Isaiah 65:17-23 (NKJV)
17 “For behold, I create new heavens and a new earth; And the former shall not be remembered or come to mind. 18 But be glad and rejoice forever in what I create; For behold, I create Jerusalem as a rejoicing, And her people a joy. 19 I will rejoice in Jerusalem, And joy in My people; The voice of weeping shall no longer be heard in her, Nor the voice of crying. 20 “No more shall an infant from there live but a few days, Nor an old man who has not fulfilled his days; For the child shall die one hundred years old, But the sinner being one hundred years old shall be accursed. 21 They shall build houses and inhabit them; They shall plant vineyards and eat their fruit. 22 They shall not build and another inhabit; They shall not plant and another eat; For as the days of a tree, so shall be the days of My people, And My elect shall long enjoy the work of their hands. 23 They shall not labor in vain, Nor bring forth children for trouble; For they shall be the descendants of the blessed of the LORD, And their offspring with them.
I chose to start this week’s post with the above scripture because I believe it brings light to the topic discussed in Max Weber’s “The Protestant Ethic and the Spirit of Capitalism.” In the reading, we see that Weber seems to be seeking the connection between faith and influence by confronting the issue of capitalism as its message seemed to spread through the same processes as Christianity in the Western world. Though I am not sure that Wager ever makes the direct accusation that Christianity is the ultimate cause of the capitalistic…or as we have been discussing in our other readings, consumerism world, however, I believe it is safe to say that the implications are definitely there. So why Isaiah 65:17:23? I have always believed (though understand if others do not) that his passage was an inference to the New World…aka…America. We rose up as a superpower in less than two hundred years, and now seem to set the standards for the entire world. When we pit this scripture against our history, it is more than evident that “One Nation Under God” has paid off in a very lucrative manner. The real question however is this; did God really do ALL of this, or is capitalism just a byproduct of good old greed at work?

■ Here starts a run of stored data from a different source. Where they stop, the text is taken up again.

O 4.312 5.699 16.115
O 6.788 6.37 16.238
O 1.508 3.214 16.252
O 2.992 8.889 16.433
O 5.337 0.164 16.527
O 10.088 5.44 16.577
O 6.252 8.863 16.699
O 7.4 4.159 16.969
O 0.322 8.239 16.994
Al 9.687 8.961 16.976
O 0.896 0.521 17.065
Al 4.838 1.782 17.088
O 9.875 2.868 17.221
Al 1.637 1.985 17.546
Al 7.972 2.547 17.507
Al 8.548 5.368 17.544
Al 3.596 6.248 17.649
O 7.691 10.936 17.746
Al 6.418 7.429 17.812
Al 1.916 8.726 17.773
O 3.295 1.511 17.939
O 3.027 4.604 17.987
Al 6.024 10.208 17.98
O 6.173 2.323 18.187
O 5.103 6.444 18.533
O 2.49 7.258 18.549
O 7.806 6.602 18.577
O 9.489 9.408 18.679
O 2.185 10.053 18.866
O 8.788 1.867 19.049
O 1.089 2.885 18.954
Al 10.199 3.044 19.099
O 9.173 4.549 19.079
O 5.952 8.775 19.082
Al 8.924 0.109 19.245
O 5.083 0.108 19.334
Al 3.325 0.336 19.274
Al 2.504 4.107 19.595
Al 5.776 3.048 19.724
O 1.133 5.311 20.033
O 3.976 3.049 20.137
O 6.503 4.63 20.098
O 0.739 8.392 20.125
Al 10.01 8.47 20.072
Al 8.211 5.593 20.168
Al 5.246 5.86 20.191
O 10.666 0.252 20.271
Al 2.023 6.977 20.306
Al 1.171 10.143 20.439
O 9.381 6.945 20.486
O 3.579 5.541 20.629
Al 5.045 8.598 20.591
O 7.759 10.772 20.565
O 2.451 0.414 20.813
Al 6.11 0.293 20.873
O 10.5 3.047 20.939
O 3.314 8.299 20.968
O 5.959 2.023 21.153
O 5.882 7.131 21.231
Al 0.516 4.414 21.407
O 9.518 9.159 21.642
Al 10.734 1.444 21.667
O 5.303 9.942 21.675
Al 4.339 2.578 21.868
O 2.134 3.787 21.986
O 8.355 5.538 22.039
O 1.824 6.631 22.127
Al 9.03 7.284 22.207
Al 8.418 10.467 22.238
O 0.955 10.043 22.367
O 9.228 1.123 22.522
Al 3.264 5.315 22.505
Al 2.353 0.304 22.599
O 3.987 1.112 22.78
O 4.715 4.063 22.807
Al 2.97 8.047 22.754
O 1.068 1.611 22.918
O 6.843 0.288 23.011
O 10.76 4.819 22.968
O 7.638 7.924 23.034
Al 5.976 7.206 23.126
O 4.208 6.802 23.157
O 10.439 7.483 23.291
O 7.537 3.364 23.409
Al 8.935 4.572 23.36
Al 10.629 9.293 23.398
Al 5.076 10.532 23.406
O 3.26 9.821 23.492
Al 7.894 1.644 23.558
Al 1.629 3.252 23.743
Al 0.82 6.345 23.669
O 8.982 9.937 23.902
Al 6.027 4.202 24.022
O 2.263 5.064 24.07
O 5.751 8.845 24.118
O 6.533 5.861 24.237
O 1.945 7.841 24.235
Al 7.713 8.885 24.573
O 3.019 2.722 24.718
Al 2.127 9.555 25.022
O 5.046 0.395 25.098
O 0.394 3.149 25.095
O 9.069 4.718 25.141
O 0.307 9.518 25.105
O 8.021 1.465 25.284
O 0.348 6.131 25.437
O 2.175 0.316 25.485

In his work, Nahom Eyasu points out what he believes were the three primary influences on Weber, which led to his perspectives concerning Western World influences on capitalism; they were his industrialized world as a young man, the teachings of his very pious protestant mother and industrialized father, and his following of Karl Marx that was steeply based in capitalism, religion and social stratification. The factor I kept hanging on was also part of the question I am trying to ask in my dissertation work: What molds our identity, thus forming how we see the world? Is it really so profound of an idea to see that Christians are molded not only by how we read scripture, but also how we interpret God’s fulfilling of blessing in our lives?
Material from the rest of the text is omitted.